Quote (bob08 @ Nov 6 2009 11:10pm)
Alright, I got a 6 pack of bottled sprite that I've been drinking all week. I like to freeze drinks to make a lil slushy type thing, y'kno? I froze a couple when they were maybe 1/3 full, it went like normal. Then...
Today is when I noticed this.. I put more full bottles to freeze this morning and just now, at least 12 hours later, I pull one out. It looks to be not frozen at all. Then I open it up and bam white "ice" type stuff starts forming. When I drink it, it's not ice like frozen water..but just a cool, soft, mushy type thing...
Does carbonation (and it would have to be while.. "very" carbonated, as the 1/3 full ones did what's expected) prevent or distrupt freezing? Or what is it? One substance in the drink is freezing while others aren't.. Maybe the water is freezing but others aren't?
This effect is not due to carbonation (CO2) but to pressure. Yes, the fact that CO2 is present will change the freezing temperature, but in this case this is due to temp.
This picture is called a phase diagram, and is the basic physics behind what parameters determine the phase (solid, gas, liquid) a substance is in.

As you can see, there are two parameters which affect this graph: Pressure, and Temperature.
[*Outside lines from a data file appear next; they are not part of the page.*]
First-principles data

r²SCAN gives Ni3Ir2Zn (space group P-1) a nearest neighbours (Ni–Zn) of 2.51 Å and a nearest neighbours (Ni–Ir) of 2.53 Å.
r²SCAN predicts that Ba$_5$Re$_3$O$_{15}$F (space group P6$_3$cm) has a nearest neighbours (Re–O) of 1.74 Å, a nearest neighbours (Ba–O) of 2.71 Å and a nearest neighbours (Ba–F) of 2.77 Å.
r²SCAN predicts that La$_2$YSi$_2$ (space group P4/mbm) has a reflectance (450 nm) of 51 %, a reflectance (550 nm) of 51 %, a reflectance (633 nm) of 51 % and a reflectance (650 nm) of 51 %.
HSE06 predicts that MgZn$_2$Mn$_3$O$_8$ (space group P1) has a sizes of the largest moments within atomic spheres (Mn) of 3.34 μB.
r²SCAN gives LaPdGa$_3$ (space group I4mm) a states at the Fermi level per eV per atom of its element (La 5d) of 0.67, a states at the Fermi level per eV per atom of its element (La 4f) of 0.094, a states at the Fermi level per eV per atom of its element (Pd 4d) of 0.18, a states at the Fermi level per eV per atom of its element (Ga 4s) of 0.038 and a states at the Fermi level per eV per atom of its element (Ga 4p) of 0.30.
r²SCAN gives La$_2$NiPt$_3$As$_4$ (space group P$\bar{4}$m2) a states at the Fermi level per eV per atom of its element (La 5d) of 0.25, a states at the Fermi level per eV per atom of its element (La 4f) of 0.066, a states at the Fermi level per eV per atom of its element (Ni 3d) of 0.61, a states at the Fermi level per eV per atom of its element (Pt 5d) of 0.18, a states at the Fermi level per eV per atom of its element (As 4s) of 0.022 and a states at the Fermi level per eV per atom of its element (As 4p) of 0.21.
r²SCAN gives Y3ScS6 (space group P21/m) a mean Bader basin volume (Y) of 14.4 Å³, a mean Bader basin volume (Sc) of 10.3 Å³ and a mean Bader basin volume (S) of 28.1 Å³.
r²SCAN gives ScMnCo2C (space group P4/mmm) (remark: metallic, and in good metals electrons carry most of the heat) a bulk over shear modulus of 1.69, a longitudinal sound speed of 6.06 km/s, a transverse sound speed of 3.49 km/s, a mean sound speed of 3.88 km/s, a Debye temperature of 508 K and a minimum lattice thermal conductivity of 1.4 W/(m K).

compound & symmetry & case & functional & remark & result \\
\hline
orthorhombic Cl2O2Se & Fdd2, no. 43 & 8 GPa & rev-vdW-DF2 & doubtful & hole effective mass (harmonic mean over directions) 2.075 m_e \\
cristobalite-type germanium dioxide & P41212, no. 92 & uniaxial [110] strain of -2.4%, laterally clamped & LDA & - & hole effective mass (harmonic mean over directions) 2.206 m_e; E_strain 1.079 meV/atom; longitudinal stress in uniaxial tension (+) or compression (−) -0.940 GPa \\
orthorhombic ordered CdS0.25Se0.75 & Pmm2, no. 25 & - & LDA & - & hole effective mass (harmonic mean over directions) 0.125 m_e \\
triclinic C9H7P3 & P-1, no. 2 & (001) biaxial strain, ε = +1% & rVV10 & - & hole effective mass (harmonic mean over directions) 1.851 m_e; E_strain 0.108 meV/atom; mean biaxial stress (tension positive) 0.162 GPa \\
orthorhombic Cl2Li5PS4 & Amm2, no. 38 & uniaxial [010] strain of -4.5%, laterally clamped & LDA & - & hole effective mass (harmonic mean over directions) 1.069 m_e \\
monoclinic ordered AlP0.25As0.25Sb0.5 & Cm, no. 8 & uniaxial strain ε = -1.5% along [001] & mBJ & - & hole effective mass (harmonic mean over directions) 0.298 m_e \\
rhombohedral HfPbS3 & R3c, no. 161 & (0001) biaxial strain, ε = -1.6% & PBEsol & - & hole effective mass (harmonic mean over directions) 0.577 m_e; E_strain 5.141 meV/atom; mean biaxial stress (tension positive) -2.165 GPa \\
Sr2GaNbO6 & I4/m & - & mTASK & doubtful & hole effective mass (harmonic mean over directions) 1.423 m_e \\
monoclinic BaCa5O6 & C2/m, no. 12 & +3% (001) biaxial strain, out-of-plane dimension fixed & PBEsol & doubtful & hole effective mass (harmonic mean over directions) 1.309 m_e \\
triclinic C18H16N2S4 & P-1, no. 2 & - & HSE06+D3 & doubtful & hole effective mass (harmonic mean over directions) 5.125 m_e \\
C8H20Cl4Se2Sn & P21/c & - & SG4 & - & hole effective mass (harmonic mean over directions) 3.076 m_e \\
tetragonal carbon dioxide (CO2) & P42/mnm, no. 136 & - & MVS & doubtful & hole effective mass (harmonic mean over directions) 3.101 m_e \\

As pressure lowers, the temperature required to make the transition between solid and liquid is also lowered, until you reach the Triple Point. This is the temperature and pressure settings at which a given substance exists as a solid, liquid, and a gas.
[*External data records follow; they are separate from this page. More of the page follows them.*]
Simulation summary

r2SCAN and r2SCAN+rVV10 predicts that MgCaBaP₂ (space group Cmc2₁) (remark: signs depend on the cell's orientation) has a purely electronic Pockels coefficient r33 of 2.52 pm/V, a purely electronic Pockels coefficient r42 of -0.06 pm/V, a purely electronic Pockels coefficient r23 of -0.06 pm/V, a purely electronic Pockels coefficient r13 of 0.29 pm/V and a purely electronic Pockels coefficient r51 of 0.30 pm/V.

r2SCAN meta-GGA gives YAgS2 (space group P3m1) (remark: signs depend on the cell's orientation) a purely electronic Pockels coefficient r22 of 0.87 pm/V, a purely electronic Pockels coefficient r51 of -0.15 pm/V, a purely electronic Pockels coefficient r13 of -0.15 pm/V and a purely electronic Pockels coefficient r33 of -0.56 pm/V.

Calculated properties

As measured, NaNiO2 (monoclinic low-temperature form, C2/m) has a density of 4.72 g/cm³. When NaNiO2 (sodium nickel dioxide) [Pmmn] is calculated with r2SCAN+U, the crystal density is 4.76 g/cm³ and the energy relative to competing phases is 11 meV/atom.

Measurements on GeAs2Te4 (R-3m) find a density of 6.26 g/cm³ (trigonal, X-ray density). We ran r2SCAN+rVV10 on GeAs2Te4 [R-3m] and found that its crystal density is 6.31 g/cm³, its energy relative to competing phases is 21 meV/atom and its cohesive energy is 2.87 eV/atom.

As a closed bottle cools, it lowers in pressure (In contrast, a closed bottle that is heated builds pressure). The moment you opened the bottle, atmospheric pressure was established. At that point, the liquid (being of the appropriate temperature to freeze at normal pressure) starts freezing.
Make sense now?
EDIT: To answer the question of why 1/3 full would freeze how you want it and why a full bottle wont is the same idea. However, when you have bottle with 1/3 the content. Only that 1/3 of the liquid is being cooled. This means that only 1/3 of the vacuum is generated, to nearly 3x the volume (because now you have more empty space in the bottle) (These are very rough numbers). This means that the effect of pressure on the system is (again, very roughly) 9 time weaker than with a full bottle.
Looking back at that phase diagram: Given the temperature of your freezer being constant... the only thing that affects the fact whether it would be frozen would be pressure. Freezing a full bottle generates more negative pressure (cause its a vacuum) than freezing a bottle 1/3 full, and thus will not freeze. See the next picture.

The Red line represents the constant temperature of your freezer.
The Green dot is the bottle that is completely full, and still in the liquid phase.
The Blue dot is the bottle that is 1/3 full, and in the solid phase.